(Instructions to follow) You are to retype exactly the line with "spinel CdCr2Se4 (Fd-3m)" and every line after it in the entries below.

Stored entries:
══════════
Simulation summary

Task: estimate the DFT-HSE06 result for the manganese pyroarsenate(010) surface (space group C2/m, #12) (outermost layer Mn, subsurface 2 O, from the bulk band edges).
Answer: E_vac − E_VBM 6.88 eV

Task: estimate the DFT-r2SCAN result for the (10-10) surface of CaPd5 (space group P6/mmm) (ending in Pd over 2 Pd).
Answer: workfunction 5.27 eV

Q: What does DFT-HSE06 give for a F_{O} center in BaMgTe2O7 (space group Ama2, #40) (8c site (0.01, 0.34, 0.81))?
A: The transition level ε(+1/-1) measured from the VBM is 2.56 eV and the transition level ε(+1/-1) measured down from the CBM is 1.25 eV.

Task: estimate the r2SCAN+rVV10 with HSE06 band edges result for a V_{Mg} center in MgCdTeSe (space group R3m, #160) (remark: further charges may be stable).
Answer: zero-phonon line energy E_ZPL for capture of an electron by the defect with charge -1 1.25 eV

Q: What does r2SCAN+rVV10 give for the USbTe(100) surface (space group P4/nmm, #129) (outermost layer USbTe, subsurface USbTe)?
A: The E_surf is 1.06 J m⁻².

Q: What does r2SCAN with HSE06 band edges give for interstitial H in BaPbF6 (space group R-3)?
A: The zero-phonon line energy E_ZPL for capture of a hole by the defect with charge -1 is 3.94 eV, the reorganisation energy λ for hole capture by a centre of charge -1 is 2.10 eV, the peak photon energy emitted if hole capture by the -1 charge state is radiative is 1.85 eV and the emission bandwidth at room temperature for hole capture by a center of charge -1 is 0.81 eV.

Q: What does r2SCAN with HSE06 band edges give for a N_{O} center in Mg3WO6 (space group R-3, #148) (18f site at (0.02, 0.19, 0.89)) (remark: further charges may be stable)?
A: The transition level ε(+3/+2) measured from the VBM is 0.80 eV, the transition level ε(+3/+2) measured down from the CBM is 4.00 eV, the transition level ε(+2/+1) measured from the VBM is 1.79 eV, the transition level ε(+2/+1) measured down from the CBM is 3.02 eV, the transition level ε(+1/-1) measured from the VBM is 1.85 eV and the transition level ε(+1/-1) measured down from the CBM is 2.95 eV.

Task: estimate the r2SCAN with HSE06 band edges result for a W_{Sb} center in lithium hexafluoroantimonate (space group R-3, #148) (remark: further charges may be stable).
Answer: emission bandwidth at room temperature for hole capture by a center of charge 0 0.84 eV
Formula; Symmetry; Theory; Resistivity × MFP, worst axis [×10⁻¹⁶ Ω m²]
LaRu2Zn2B; P4/mmm; DFT-r2SCAN; 22.2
When copper at the cobalt position (Cu_{Co}) (site 1 of 3) in FeCo3B4 (iron cobalt boride) (Pm) (1 in 12) is calculated with r²SCAN, the lattice constant a is 3.924 Å, the lattice constant b is 3.002 Å, the lattice constant c is 5.253 Å, the mean distance from the doped site to its 7 nearest neighbours is 2.174 Å and the change in volume per atom is 0.713 %.
When Y3Sc3P2As3Sb (Cm) is calculated with HSE06, the density of states within about 0.4 eV of the Fermi level is 0.086 states/eV per atom and the energy of mixing from Sc6P2As3Sb and Y6P2As3Sb in the C2/m structure is 28.20 meV/atom.
We ran HSE06 on a neutral carbon-on-gold antisite defect (C_{Au}) in KAuC2 (potassium gold carbide) (P4/mmm) (32-atom cell) and found that its net spin moment of the cell is 1 μB and its largest spin moment on one atom is 0.193 μB.
When silver at the magnesium position (Ag_{Mg}) (6-fold site) in CaMg4Rh intermetallic (Pmma) (1 in 16) is calculated with r²SCAN, the density of states within about 0.4 eV of the Fermi level is 0.480 states/eV per atom.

r2SCAN+U predicts that Cs2Fe2HfO3(PO4)2 (R32) has a formation energy per atom of -2.54 eV per atom.
r²SCAN predicts that the magnesium aluminum zirconium nitride MgAl2ZrN4 (Pc) has a formation energy per atom of -1.52 eV per atom.
r²SCAN gives RbNaCoMnSe3 (P-1) a formation energy per atom of -0.96 eV per atom.
r²SCAN predicts that the nickel cobalt oxide NiCoO2 (R-3m) has a formation energy per atom of -1.12 eV per atom.
r2SCAN+rVV10 predicts that Au2ZrOSe4 (P21/m) has a formation energy per atom of -0.98 eV per atom.
r²SCAN predicts that the cesium potassium osmium oxide Cs2KOsO6 (Pmm2) (treated as non-magnetic) has a formation energy per atom of -1.45 eV per atom.
r²SCAN gives the tantalum boride TaB6 (P-3m1) a formation energy per atom of -0.25 eV per atom.
r2SCAN+rVV10 predicts that Y2GaP3 (P2/m) (no spin) has a formation energy per atom of -1.24 eV per atom.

- ordered SnCdSe0.5Te1.5 in #6: GGA-PBEsol mean atomic volume 32 Å^3/atom
- Mg2Y2Cu2As3P in Cm: GGA-PBEsol mean atomic volume 20 Å^3/atom
- zinc-blende GaN in F-43m: Stillinger-Weber (force field) mean atomic volume 11 Å^3/atom [experimental value: GaN (P63mc): volume = 11.52 Å³/atom (diffraction)]
- RbCsTe in #129: r²SCAN mean atomic volume 51 Å^3/atom
- YAgAl in P-6m2: r²SCAN mean atomic volume 22 Å^3/atom
- Zn6SeSTe4 in #23, (010) in-plane biaxial strain of -1.6%: HSE mean atomic volume 23 Å^3/atom
- Pd5ZnP in P4/mmm: r²SCAN mean atomic volume 15 Å^3/atom
- B5N4As in Imm2: N12 (remark: doubtful: it relaxed to a cell whose proportions differ from the given one's by over 8%) mean atomic volume 7 Å^3/atom
- ordered AlAs0.4Sb0.6 in #119: PET-OMAD-S+D3(BJ) (machine-learned potential) mean atomic volume 26 Å^3/atom
- gamma′-TiCo3, (111) in-plane biaxial strain of -1.2%: GGA-PBEsol mean atomic volume 11 Å^3/atom [experimental value: unstrained TiCo3 (Pm-3m): volume = 11.38 Å³/atom (diffraction)]
- Mg3NiO4 in Pm-3m, -3% uniaxial strain along [110]: r²SCAN mean atomic volume 9 Å^3/atom
- MgZn4Se3Te2 in R3m: GGA-PBEsol mean atomic volume 25 Å^3/atom
- Fe2CoPd in #65: PET-OMat-S (machine-learned potential) mean atomic volume 13 Å^3/atom
- Sc6YGaO12 in #148: r2SCAN+D3(BJ) mean atomic volume 12 Å^3/atom
- ordered Hf0.5Ti0.5Se2 in #10, (100) in-plane biaxial strain of +1%: optB88-vdW mean atomic volume 25 Å^3/atom
- Li2ZnSiS4 in I-42m: WC mean atomic volume 19 Å^3/atom
- AgCuZnPbSe4 in #82: DFT-LDA mean atomic volume 24 Å^3/atom
- CdZr2Al in #123: PET-OMAD-S (machine-learned potential) mean atomic volume 20 Å^3/atom
- LaYGaAl in Amm2: MACE-MPA-0 (machine-learned potential) mean atomic volume 27 Å^3/atom
- MgScCu2 in #225, (111) in-plane biaxial strain of -1%: HSE mean atomic volume 16 Å^3/atom
- TaS2 in #166, (0001) in-plane biaxial strain of -1.6%: rVV10 mean atomic volume 20 Å^3/atom [experimental value: unstrained TaS2 (Fmm2): volume = 35.06 Å³/atom (diffraction)]
- HfO2 in Pca21, at 5 GPa: DFT-LDA mean atomic volume 10 Å^3/atom [experimental value: HfO2 (P21/c) at ambient pressure: volume = 11.53 Å³/atom (diffraction)]
- Ag2Pd3Zn in #123: MS-B86bl mean atomic volume 15 Å^3/atom
- Hf4C3N in #221: HSE mean atomic volume 12 Å^3/atom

Crystal	Case	Method	Dipole moment (1.4 Å apart) [D]	Dipole moment (1.5 Å apart) [D]	Dipole moment (1.6 Å apart) [D]	Dipole moment (1.8 Å apart) [D]	Dipole moment (2 Å apart) [D]	Dipole moment (2.2 Å apart) [D]
single gas-phase pair of neutral Nb and Sn atoms	lowest electronic state found, positive when Sn carries the partial positive charge	scalar-relativistic r2SCAN	-2.42	-2.43	-2.30	-1.34	-1.96	-2.40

Computed values

Formula & Symmetry & Functional & Magnetic moment [Bohr magnetons per atom] \\
\hline
WBO3 & R-3c & DFT-HSE06 & 0.00 \\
CoPdSbAs (Pmm2), biaxially strained by +1.2% in the (001) plane / PET-OMAD-S (machine-learned potential) / volume 16.9 Å³ per atom
BaPb$_{3}$Al$_{2}$Nb$_{2}$O$_{12}$ (I4mm) / DFT (r2SCAN) / volume 12.4 Å³ per atom
Mo2AlCu (Pmm2), at 8 GPa / SevenNet-0 (machine-learned potential) (remark: doubtful: it relaxed to a cell whose proportions differ from the given one's by over 8%) / volume 13.9 Å³ per atom
LiSbS$_{2}$ (Pmmm) / DFT-LDA / volume 21.7 Å³ per atom
Zr2NiZnGe2 (Immm) / DFT (PBE) / volume 16.8 Å³ per atom
SnHfSi$_{2}$O$_{8}$ (Imm2) / DFT (r2SCAN) / volume 10.1 Å³ per atom
Al$_{4}$P$_{2}$BiSb (Pmm2), +1.2% uniaxial strain parallel to [010] / MACE-MPA-0 (machine-learned potential) / volume 25.6 Å³ per atom
HfZrNbGeO$_{8}$ (I$\bar{4}$) / MACE-MPA-0 (machine-learned potential) / volume 11.0 Å³ per atom
perovskite-type Sc$_{3}$BIn / DFT-LDA / volume 19.2 Å³ per atom [observed: volume = 18.96 Å³/atom (diffraction)]
Pd$_{5}$CaSe (P4/mmm) / DFT (PBEsol) / volume 16.6 Å³ per atom
rock-salt lead(II) telluride / DFT (r2SCAN) / volume 34.9 Å³ per atom [observed: volume = 33.60 Å³/atom (diffraction)]
rutile stannic oxide (P4$_{2}$/mnm), biaxially strained by -1% in the (110) plane / r2SCAN+SOC / volume 11.9 Å³ per atom [observed: unstrained SnO2 (P42/mnm): volume = 11.92 Å³/atom (diffraction)]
Computed values

barium titanium oxide (BaTiO₃) [C222₁, no. 20]; DFT-r2SCAN; volume 13.7 Å³ per atom [experiment: BaTiO3 (R3m): volume = 12.84 Å³/atom (diffraction)]
Pt₄Si₇ [R-3m, no. 166]; DFT-r2SCAN; volume 16.0 Å³ per atom
PtHfGe [Pnma, no. 62]; DFT-r2SCAN; volume 16.8 Å³ per atom
RbNaSc2O4 [P63/mmc]; DFT-HSE06; volume 13.1 Å³ per atom
Mo₁₁Ta₂As₄ [C2/m, no. 12]; DFT-r2SCAN; volume 16.5 Å³ per atom
ReGe2 [C2/m]; DFT (LDA); volume 15.5 Å³ per atom
Ta₂₈Sb₅Se₄ [P-42m, no. 111]; DFT-r2SCAN; volume 20.6 Å³ per atom
Al₅Ni₈Mn₇ [P4/mmm, no. 123]; DFT-r2SCAN; volume 12.5 Å³ per atom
Within DFT (PBEsol), Li2VMo3N6 in Cm is found to have a net magnetization of 0.08 μ_B/atom.
cubic Be3N2 was studied in r2SCAN+rVV10, where its net magnetization equals 0.00 μ_B/atom.
Within r2SCAN meta-GGA, LiThNpO6 in Pbcn is found to have a net magnetization of 0.00 μ_B/atom.
La3B2 in Pm was studied in r2SCAN meta-GGA, where its net magnetization equals 0.08 μ_B/atom.
ScHf3N5 in R-3m was studied in r2SCAN meta-GGA, where its net magnetization equals 0.00 μ_B/atom.
Y2MgSiO6 in Cmc21 was studied in r2SCAN+U, where its net magnetization equals 0.00 μ_B/atom.
Within r2SCAN meta-GGA, Ba2SbI in R-3m is found to have a net magnetization of 0.00 μ_B/atom.
Fe3NiB2 in Fmm2 was studied in r2SCAN meta-GGA, where its net magnetization equals 1.23 μ_B/atom.
Ir2O3F in P2/m was studied in r2SCAN meta-GGA, where its net magnetization equals 0.00 μ_B/atom.
Nb10V14GaSn7H2 in Pmmm was studied in r2SCAN meta-GGA, where its net magnetization equals 0.00 μ_B/atom.
Within r2SCAN meta-GGA, Li2Mg3VMo6N12 in P-31m (remark: the magnetic order is undecided) is found to have a net magnetization of 0.04 μ_B/atom.
Within r2SCAN meta-GGA, Al3Sn2F17 in P-1 is found to have a net magnetization of 0.00 μ_B/atom.
Within r2SCAN meta-GGA, ThNi2Ir3 in P6/mmm is found to have a net magnetization of 0.00 μ_B/atom.
Zn2SnSiN4 in Pc was studied in r2SCAN+rVV10, where its net magnetization equals 0.00 μ_B/atom.
Within r2SCAN meta-GGA, Ba4CoS5 in Pca21 is found to have a net magnetization of 0.00 μ_B/atom.
CsAgCoF6 in P-1 was studied in r2SCAN+U, where its net magnetization equals 0.00 μ_B/atom.
Within r2SCAN meta-GGA, chalcopyrite-type CuFeSe2 is found to have a net magnetization of 0.00 μ_B/atom.
Within r2SCAN meta-GGA, CuAlSn2 in C2 is found to have a net magnetization of 0.00 μ_B/atom.
Within r2SCAN+U, Co3Ir2O7 in Pmn21 is found to have a net magnetization of 0.00 μ_B/atom.
Within HSE06 hybrid DFT, Sr4Lu3F17 in R-3 is found to have a net magnetization of 0.00 μ_B/atom.
TiW2O6 in P42/mnm was studied in r2SCAN+U, where its net magnetization equals 0.00 μ_B/atom.
V2CrTcNiAlB4 in Pmm2 was studied in r2SCAN meta-GGA (remark: the magnetic order is undecided), where its net magnetization equals 0.11 μ_B/atom.
Within r2SCAN+U, CuAl2O4 in I-42d is found to have a net magnetization of 0.00 μ_B/atom.
Within r2SCAN meta-GGA, Mn5Ni5Ga2 in Amm2 (remark: the magnetic order is undecided) is found to have a net magnetization of 0.36 μ_B/atom.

First-principles data

| Crystal | Symmetry | Theory | Remark | Result |
|---|---|---|---|---|
| LaMoN3 | No. 15 | HSE06 hybrid DFT | - | theoretical direct band gap 3.11 eV; theoretical energy gap including spin-orbit interaction 3.09 eV |
| Dy6MoO12 | No. 148 | HSE06 hybrid DFT | 4f levels left out | theoretical direct band gap 3.80 eV |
Simulation summary

When unstrained Li3P (P63/mmc) is measured, the volume is 14.63 Å³/atom (167 K, diffraction). hexagonal lithium phosphide [P6_3/mmc, no. 194] (biaxially strained by -1% in the (0001) plane) was studied in PBEsol+D3, where its V/N equals 14 Å^3/atom.
In the lab, Na (P63/mmc) shows a volume of 37.81 Å³/atom (5 K, diffraction). Within GGA-PBE, hexagonal close-packed sodium is found to have a V/N of 37 Å^3/atom.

Calculated properties

| Compound | Space group | Functional | Average volume per atom [Å³/atom] | expt. |
|---|---|---|---|---|
| ordered Zr0.25Hf0.75O2 | #21 | MACE-MPA-0 (machine-learned potential) | 14 | - |
| TiO2 | #152 | rigid-ion Morse (force field) | 19 | TiO2 (P42/mnm): volume = 10.38 Å³/atom (diffraction) |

Computed values

cubic CsPbCl3 (Pm-3m) by optB88-vdW → C33 59.1 GPa, C44 5.2 GPa, C66 5.2 GPa; vs lab value: C44 = 5.04 GPa (by ultrasound)
zircon-type gadolinium vanadate by HSEsol → C33 337 GPa, C44 47.6 GPa, C66 14.8 GPa
molybdenum borocarbide (Mo₂BC) (Cmcm) by r2SCAN0 → C33 662 GPa, C44 195 GPa, C66 207 GPa
scheelite-type barium tungstate (I4₁/a) by r2SCAN+D4 → C33 87.3 GPa, C44 29.3 GPa, C66 37.9 GPa
Y-Cu compound YCu₂ (Imma) by HSE06 hybrid DFT → C33 117 GPa, C44 17.2 GPa, C66 4.6 GPa
perovskite calcium stannate by B3LYP → C33 261 GPa, C44 78.6 GPa, C66 95.3 GPa
schreibersite (triiron phosphide) by r2SCAN+D3 → C33 298 GPa, C44 89.9 GPa, C66 117 GPa
palladium hydride (PdH) (Fm3̄m) by r2SCAN+rVV10 → C33 224 GPa, C44 65.9 GPa, C66 65.9 GPa
CaTi2O4-type magnesium chromite by BLYP → C33 326 GPa, C44 112 GPa, C66 85.6 GPa
bcc tantalum by DFT (PBE) → C33 265 GPa, C44 75.5 GPa, C66 75.5 GPa; vs lab value: C44 = 82.6 GPa (single crystal)
alpha-cesium chloride by PBE+D3 → C33 35.4 GPa, C44 7.7 GPa, C66 7.7 GPa; vs lab value: C44 = 8 GPa (single crystal, 293 K, ultrasonic)
cubic gallium arsenide by SCAN → C33 117 GPa, C44 59.4 GPa, C66 59.4 GPa; vs lab value: C44 = 59.4 GPa (zinc blende, 300 K)
quartz-type gallium arsenate by BLYP → C33 77.3 GPa, C44 28.9 GPa, C66 17.7 GPa; vs lab value: C33 = 103.5 GPa (single crystal, Brillouin spectroscopy), C44 = 30.7 GPa (single crystal, Brillouin spectroscopy), C66 = 19.2 GPa (experiment quoted from Cambon et al.)
Bi12SiO20 (I23) by revTPSS → C33 127 GPa, C44 25.9 GPa, C66 25.9 GPa; vs lab value: C44 = 25 GPa (cubic, single crystal)
spinel CdCr2Se4 (Fd-3m) by r2SCANh → C33 100 GPa, C44 39.4 GPa, C66 39.4 GPa
orthorhombic perovskite samarium scandate by PBE+D3 → C33 282 GPa, C44 84.2 GPa, C66 103 GPa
══════════
(Final answer)
spinel CdCr2Se4 (Fd-3m) by r2SCANh → C33 100 GPa, C44 39.4 GPa, C66 39.4 GPa
orthorhombic perovskite samarium scandate by PBE+D3 → C33 282 GPa, C44 84.2 GPa, C66 103 GPa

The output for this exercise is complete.